Grant is openly gay, and this plays a big part in the lyrics.  You can’t listen to a song like “Jesus Hates Faggots” and not get caught up in the kind of rough time this guy had growing up.  “Silver Platter Club” sounds like Harry Nilsson and his wonderful “Good Old Desk”.  All done up in piano jangle and 1930s flair complete with a horn section, it talks about not living up to the ideal of what a “man” should be.  Wishing you were good at sports cause, well, that’s what a guy’s supposed to be good at.  “Where Dreams Go To Die” is lilting and filled with the kind of overwhelming heart-on-sleeve bravado that Matt Berringer fills every National album with.  Rufus Wainwright wishes he’d wrote this song.  I know he does.

John Grant has a smooth and warm baritone that is classic-sounding in the best way possible.  It pulls you into his world and envelopes you in words offered openly and honestly.  He also displays a sense of humor in songs like “Sigourney Weaver” and “Chicken Bones”.  But having Midlake backing you and building your songs from the ground up with a steady flow of piano, flute, acoustic sheen, and an overall “wall-of-sound” nothing ever comes off as tongue-in-cheek.  There’s nothing fast-paced here, but it all comes off as big and orchestral.  It’s like baroque pop, or chamber pop folk.  Use either one you want.

So in my quest to find some albums that passed me by this was a pleasant surprise.  I actually found this as I was checking out John Grant’s new album Pale Green Ghosts.  A much different affair more electronic-based.  I will definitely give that some ear time as well, but right now it’s all about Queen of Denmark.

9 out of 10

11 Replies to “John Grant-Queen of Denmark”

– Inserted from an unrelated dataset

First-principles data

Within DFT-r2SCAN, Mg$_{2}$AgIn [No. 139] is found to have an ε$_{2}$^inter(0.5 eV) of 116, an ε$_{2}$^inter(0.75 eV) of 65, an ε$_{2}$^inter(1 eV) of 37, an ε$_{2}$^inter(1.25 eV) of 27, an ε$_{2}$^inter(1.5 eV) of 20 and an ε$_{2}$^inter(2 eV) of 20. SrLaZn$_{4}$ [No. 47] was studied in DFT-r2SCAN, where its volume equals 24.0 A^3/atom. Within DFT-r2SCAN, Tc$_{2}$H [No. 164] is found to have a Tc 4d orbital occupancy per atom of 6.1, a band center ε_4d − E$_{F}$ of occupied Tc states of -2.85 eV, a H 1s orbital occupancy per atom of 1.1 and a band center ε_1s − E$_{F}$ of occupied H states of -7.99 eV. Ce$_{6}$B$_{2}$C$_{3}$Br$_{3}$ [No. 10] was studied in DFT-r2SCAN, where its Re ε$_{r}$ at 633 nm wavelength equals 4.9 and its Im(ε) at 633 nm equals 7.3. Sc6RhBi2 [P-62m] was studied in DFT-r2SCAN, where its free-carrier plasma energy without interband screening equals 1.91 eV, its lowest of the three principal unscreened plasma energies equals 1.37 eV, its energy of the lowest plasmon mode equals 14.12 eV, its solar absorptance of an opaque sample equals 52 %, its fraction of daylight transmitted by a 10-nm-thick film equals 38 % and its spectral width of the hyperbolic regime equals 0.00 eV. V6Cr5Mn [Immm] was studied in DFT-r2SCAN, where its net magnetic moment μ equals 0.29 μB per atom. Within DFT-HSE06, RbTlAl2Br8 [R-3] is found to have a computed band gap E$_{g}$ of 5.04 eV. Within DFT-r2SCAN, Ni$_{5}$Cu$_{2}$Zn$_{2}$ [No. 12] is found to have a computed band gap E$_{g}$ of 0.00 eV. Fr$_{3}$(B$_{12}$H$_{12}$)At [No. 166] was studied in r2SCAN shifted to the HSE06 gap with spin–orbit coupling, where its refractive index n (λ → ∞) equals 1.80, its high-frequency dielectric constant equals 3.25, its refractive index at 589 nm equals 1.84, its long-wavelength Δn equals 0.008, its refractive-index anisotropy at 589 nm equals 0.011 and its Abbe value equals 31. Within DFT-r2SCAN, La$_{6}$Co$_{3}$Te [No. 11] is found to have an electronic DOS at the Fermi energy of 0.68 per eV per atom. Mn2TeO6 [Pbcm] was studied in r2SCAN+U, where its magnetisation μ$_{0M}$ equals 0.96 T. Co$_{3}$Ga$_{2}$Al [No. 123] was studied in DFT-r2SCAN, where its average atomic basin volume of cobalt from Bader analysis equals 13.8 Å3, its average atomic basin volume of gallium from Bader analysis equals 11.4 Å3 and its average atomic basin volume of aluminum from Bader analysis equals 5.1 Å3. Within DFT-HSE06, Tl$_{2}$MnF$_{4}$ [No. 139] is found to have a computed band gap E$_{g}$ of 3.50 eV. LaCoNi$_{2}$ [No. 166] was studied in DFT-r2SCAN, where its Co–Ni nearest-neighbor distance equals 2.38 Å and its La–Ni nearest-neighbor distance equals 2.84 Å. Within DFT-r2SCAN, SrMgZn$_{2}$ [No. 62] (remark: metallic, and in good metals electrons carry most of the heat) is found to have a B/G of 2.13, a longitudinal acoustic velocity of 3.89 km/s, a shear-wave speed c$_{s}$ of 2.09 km/s, a Debye sound velocity v$_{D}$ of 2.34 km/s, a Debye temperature of 239 K and a theoretical minimum κ$_{L}$ of 0.53 W/(m·K). Within r2SCAN shifted to the HSE06 gap, NaSb(SO4)2 [C2/m] is found to have a refractive index n (λ → ∞) of 1.77, a high-frequency dielectric constant of 3.13, a refractive index at 589 nm of 1.81, a long-wavelength Δn of 0.033, a refractive-index anisotropy at 589 nm of 0.036 and an Abbe value of 28. Within r2SCAN+rVV10, C12H12F8I2N2 [P21/c] is found to have a computed band gap E$_{g}$ of 4.20 eV. Within r2SCAN+U, RbBiCu$_{2}$F$_{8}$ [No. 97] is found to have an electric field gradient V$_{zz}$ at F of 10.3 ×10²¹ V/m² and a F quadrupolar asymmetry parameter η$_{Q}$ of 0.34. CaPdZn4 [F-43m] was studied in DFT-r2SCAN, where its computed band gap E$_{g}$ equals 0.00 eV. Within r2SCAN+rVV10, KGdS$_{2}$ [No. 166] is found to have a Curie–Weiss temperature of -11 K. Within DFT-r2SCAN, Y3PS2 [Immm] is found to have an elastic stiffness constant C$_{11}$ of 170 GPa, an elastic stiffness constant C$_{12}$ of 29.3 GPa, an elastic stiffness constant C$_{13}$ of 82.3 GPa, an elastic stiffness constant C$_{22}$ of 235 GPa, an elastic stiffness constant C$_{23}$ of 30.5 GPa and an elastic stiffness constant C$_{33}$ of 162 GPa. Within r2SCAN+U+rVV10, K$_{2}$PbCrCl$_{6}$ [No. 2] is found to have an electron effective mass along the b axis of 2.3 m_0 and a m$_{e}$* at 2° from a of 15 m_0. Rb$_{3}$KRh$_{2}$O$_{6}$ [No. 12] was studied in DFT-r2SCAN, where its ⟨q$_{Bader}$⟩(Rb) equals 0.86 e, its ⟨q$_{Bader}$⟩(K) equals 0.86 e, its ⟨q$_{Bader}$⟩(Rh) equals 1.18 e and its ⟨q$_{Bader}$⟩(O) equals -0.97 e. Within DFT-r2SCAN, Zn3CsF9 [P6/mmm, #191] is found to have an ε$_{2}$^inter(3 eV) of 0.05 and an ε$_{2}$^inter(5 eV) of 0.04.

  1. I shouldn’t have listened to ADULT. before I read this. I can’t make the switch, can’t transition out of this frenzied frankenstein noise.
    My head might explode.


  2. Grant’s new album hasn’t convinced me yet, mainly because it is such a departure from his debut. But he will always be one of my favourite musicians because he once played live in Berlin and said something like, ‘I won’t do an encore because that’s stupid. I will get up and pretend that the show is over, then I will stand backstage and pray that enough people clap only to appear again and play another two or three songs. Forget that, I play my whole set and that’ll be it.’ – I loved it. Also, the title-song is one of the greatest songs ever that always pops in my mind when I am angry at someone. Plus, “Sigourney Weaver” got me into a legit laughing-fit when I heard it for the first time (which was live, so, a little uncomfortable).
    I also feel that I have to listen to Adult now…


    1. I haven’t spent enough time with the new one yet, but it’s definitely not hitting me like Queen of Denmark. It’s a genuinely moving record with great lyrics, both funny and heartfelt.

      I feel the same way about encores. They just sweat their asses off for 2 hours. What more do we need?